In “To Bork or Not to Bork” (Sentinel Feb. 2, 2017), I said of then-nominee, now-Justice Neil Gorsuch, “We are about to witness a classic fistfight, Democrats against Republicans,” adding that the Republican majority has “the ultimate trump card, the so-called ‘nuclear option.’” I went on to suggest that the Senate give Judge Gorsuch “the courtesies denied to Judge Garland” and then decide whether to confirm based on his qualifications.
As the nomination process played out, it became apparent that no one was listening to me. To be sure, some senators took strong issue with Judge Gorsuch’s judicial record. Senator Al Franken, formerly of Saturday Night Live, went after Judge Gorsuch over a case in which a truck driver was stuck in the snow for hours and left his cargo rather than freeze to death. The company fired the man, who sued to get his job back. According to Judge Gorsuch, the company acted within its rights. Senator Franken said, “I had a career in identifying absurdity, and I know it when I see it. And it makes me question your judgment.”

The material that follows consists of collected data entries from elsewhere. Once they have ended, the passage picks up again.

Crystal record: Ta4CN3 (R-3m)

Ta4CN3 was modelled from Nb4CN3 (R-3m; itself made from NbN by substitution) by replacing Nb by Ta.

The geometry is from PBEsol (VASP, 520 eV cutoff) under symmetry constraints. Values from the machine-learned potential PET-OMat-S follow a separate relaxation.

Computing times, on virtual CPUs of a shared server
Method | k-points | One run
PBEsol (VASP) | 13×13×13 | 3.9 min on 2 CPUs
PET-OMat-S | n/a | under 1 s on 1 CPU
One run is the wall time to compute the 8-atom cell from scratch, at fixed geometry with those k-points, plus any analysis of its bands, orbitals and charges, which differs between methods.

A machine-learned potential finds that this structure, once disturbed, distorts and gains at least 34 meV per atom. The density of states is a broadened average over interpolated bands, and can be 20% or more from the value at the Fermi level itself. The formation energy's elemental references include diamond-cubic C.

The crystal is trigonal (R-3m). Its primitive cell in JSON:
{"lattice_angstrom": [[0.0, 2.6964, 1.5568], [0.0, 0.0, -3.1135], [-10.1585, -0.8988, 1.5568]], "species": ["C", "N", "N", "N", "Ta", "Ta", "Ta", "Ta"], "fractional": [[0.5, 0.0, 0.5], [0.0, 0.0, 0.0], [0.7485, 0.4969, 0.2454], [0.2515, 0.5031, 0.7546], [0.3731, 0.7461, 0.1192], [0.1269, 0.2538, 0.3807], [0.8731, 0.7462, 0.6193], [0.6269, 0.2539, 0.8808]]}

Property | PBEsol | PET-OMat-S
Formation energy (eV/atom) | −0.985 | −0.863
Volume per atom (Å³) | 10.66 | 11.01
Bulk modulus (GPa) | n/a | 292
Density of states at E_F (states/eV per atom) | 0.36 | n/a

It has no band gap in PBEsol, and the states at the Fermi level are mainly Ta d.

At 0 K, PET-OMat-S finds it unstable, with imaginary vibration in a supercell of 32 atoms (down to 155i cm⁻¹).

Tetragonal MnFeRh2 from first principles

MnFeRh2 was derived from MnFePt2 (Pmmm; itself made from NiFe by substitution) by replacing Pt by Rh.

Method
Quantum ESPRESSO relaxed the cell in PBEsol, with GBRV 1.5 ultrasoft PBEsol pseudopotentials, cutoffs of 45 Ry for the orbitals and 360 Ry for the density, and Gaussian smearing of 0.1 eV. That geometry also served for r2SCAN (VASP). A copy was also relaxed with the machine-learned potential MACE-MPA-0.

Computing times, on virtual CPUs of a shared server
Method | k-points | One run
PBEsol (Quantum ESPRESSO) | 8×8×7 | 4.3 min on 8 CPUs
r2SCAN (VASP) | 8×8×7 | not given
MACE-MPA-0 | n/a | under 1 s on 1 CPU
One run is the wall time to compute the 8-atom cell from scratch, at fixed geometry with those k-points, plus any analysis of its bands, orbitals and charges, which differs between methods.

The cell's proportions changed by 34% as it relaxed. The density of states is a broadened average over interpolated bands, and can be 20% or more from the value at the Fermi level itself. The formation energy's elemental references include antiferromagnetic fcc Mn. Bulk MnFeRh2 was computed with one antiparallel order, which can lower its symmetry. At its relaxed geometry under PBEsol, the parallel order ends about 65 meV per magnetic atom higher, and no other order was tried.

Structure
The crystal is tetragonal (P4/mmm). Its 8-atom cell in extended XYZ format, in Å:
8
Lattice="-3.0047 -3.0047 0 -3.0047 3.0047 0 0 0 -5.7728" pbc="T T T"
Mn 0 0 -2.886
Mn -3.005 0 -2.886
Fe 0 0 0
Fe -3.005 0 0
Rh -1.502 -1.502 -4.346
Rh -1.502 -1.502 -1.427
Rh -1.502 1.502 -4.346
Rh -1.502 1.502 -1.427

Properties
Property | PBEsol | MACE-MPA-0 | r2SCAN
Formation energy (eV/atom) | −0.057 | −0.140 | n/a
Volume per atom (Å³) | 13.03 | 13.94 | n/a
Bulk modulus (GPa) | n/a | 190 | n/a
Density of states within 0.4 eV of E_F (states/eV per atom) | 0.91 | n/a | 0.70

It has no band gap in PBEsol, and the states at the Fermi level are mainly Rh d and Mn d.

Stability
At 0 K, MACE-MPA-0 finds no imaginary vibration in a supercell of 64 atoms.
Crystal record: CoPdBiAs (Pmm2)

This crystal was built from CoNiPAs (Pmm2; itself made from NiAs by substitution) by replacing Ni by Pd, then replacing P by Bi.

Method
We optimised the atoms and lattice with plane-wave r2SCAN in VASP, keeping the symmetry. We then ran WC (Quantum ESPRESSO) on the result. For comparison we relaxed it with PBEsol (VASP) and the machine-learned potential SevenNet-l3i5.

Computing times, on virtual CPUs of a shared Intel Xeon server
Method | k-points | One run
r2SCAN (VASP) | 10×7×6 | not given
PBEsol (VASP) | 10×7×6 | not given
WC (Quantum ESPRESSO) | 10×7×6 | 3 min on 6 CPUs
revTPSS (VASP) | 10×7×6 | not given
SevenNet-l3i5 | n/a | under 1 s on 1 CPU
One run is the wall time to compute the 8-atom cell from scratch, at fixed geometry with those k-points, plus any analysis of its bands, orbitals and charges, which differs between methods.

A machine-learned potential finds that this structure, once disturbed, distorts and gains at least 8 meV per atom. The properties listed below are for a state with no moment on Co. The density of states is a broadened average over interpolated bands, and can be 20% or more from the value at the Fermi level itself.

Structure
data_CoPdBiAs
_symmetry_space_group_name_H-M 'Pmm2'
_symmetry_Int_Tables_number 25
_cell_length_a 3.813
_cell_length_b 5.553
_cell_length_c 6.823
_cell_angle_alpha 90
_cell_angle_beta 90
_cell_angle_gamma 90
loop_
_atom_site_label
_atom_site_fract_x
_atom_site_fract_y
_atom_site_fract_z
Bi1 0.5 0 0.1473
Bi2 0 0 0.6929
Co1 0 0.2829 0.0046
Pd1 0.5 0.262 0.493
As1 0 0.5 0.3054
As2 0.5 0.5 0.8593

Stability
At 0 K, SevenNet-l3i5 finds a vibration that is very soft or unstable.

Properties
Property | Method and value
Formation energy (eV/atom) | r2SCAN gives −0.032, PBEsol gives −0.118, SevenNet-l3i5 gives −0.157
Volume per atom (Å³) | r2SCAN gives 18.06, PBEsol gives 17.66, SevenNet-l3i5 gives 18.41
Density of states at E_F (states/eV per atom) | r2SCAN gives 0.69, PBEsol gives 0.73, WC gives 0.76

It has no band gap in r2SCAN.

No doubt other senators had problems with the nominee’s judicial ideology and whether he was sufficiently “mainstream” to warrant a position on the Supreme Court. As the debate wore on, however, it seemed clear that the Republican majority’s mistreatment of Judge Garland hovered over the entire process. The Democrats, still licking their wounds over the fact that Majority Leader McConnell “stole” this Supreme Court seat, banded together, filibustered the nomination, and called McConnell’s bluff.
Except he wasn’t bluffing. Senator McConnell did exactly what he said he would do, and “poof,” no more filibuster. All 52 Republican senators voted to change the rules, so now, instead of needing 60 votes to send the nomination to the full Senate for a vote, a bare majority can do so. And that is what happened, where 55 Senators, including three Democrats from red states, voted to confirm Neil Gorsuch.
It’s not the end of the world. Gorsuch for Scalia is an even trade, more or less, meaning that the Supreme Court will still be divided, 4 and a half to 4 and a half, Justice Kennedy making up both halves. Who knows, Justice Gorsuch may not be as bad as the truck driver case suggests. Neal Katyal, acting solicitor general in the Obama administration, wrote an article in the New York Times in which he attested to Judge Gorsuch’s “fairness and decency.” He is, according to Prof. Katyal, a man who will “help to restore confidence in the rule of law.”
Over the coming years we will find out whether our newest Supreme Court Justice lives up to such optimism, contrary to the dire predictions that have been flooding my email inbox. In the meanwhile, however, we should not turn a blind eye to what is unquestionably bad about what we have just seen – the complete deterioration of bipartisanship when it comes to the Supreme Court. Even while voting with their party, Senators McCain and Collins both predicted that the Senate will come to regret this. As the saying goes, what goes around comes around.
Another thing is bothering me a lot. The Constitution prohibits ex post facto (“after the fact”) laws, meaning that new rules operate for the future. We didn’t invent the idea; it goes back more than 800 years to the Magna Carta.
No one suggested last February that the Patriots, even though they were the home team, could shorten the field by ten yards in the last two minutes as they tried to overtake the Falcons. The rules in place when the game starts stay the same until the game ends.
I know the comparison isn’t exact. Senate rules allow a change in mid-stream, football rules don’t. And what the Senate did isn’t an ex post facto law in the strict sense. But, like Senator Franken, I think I know absurdity when I see it. How is it that a Senate majority can decide to get what it wants by erasing a rule that has been in place as long as anyone can remember and creating a new rule that applies to an existing contest? To my way of thinking, that isn’t much different than moving the goal line late in the fourth quarter.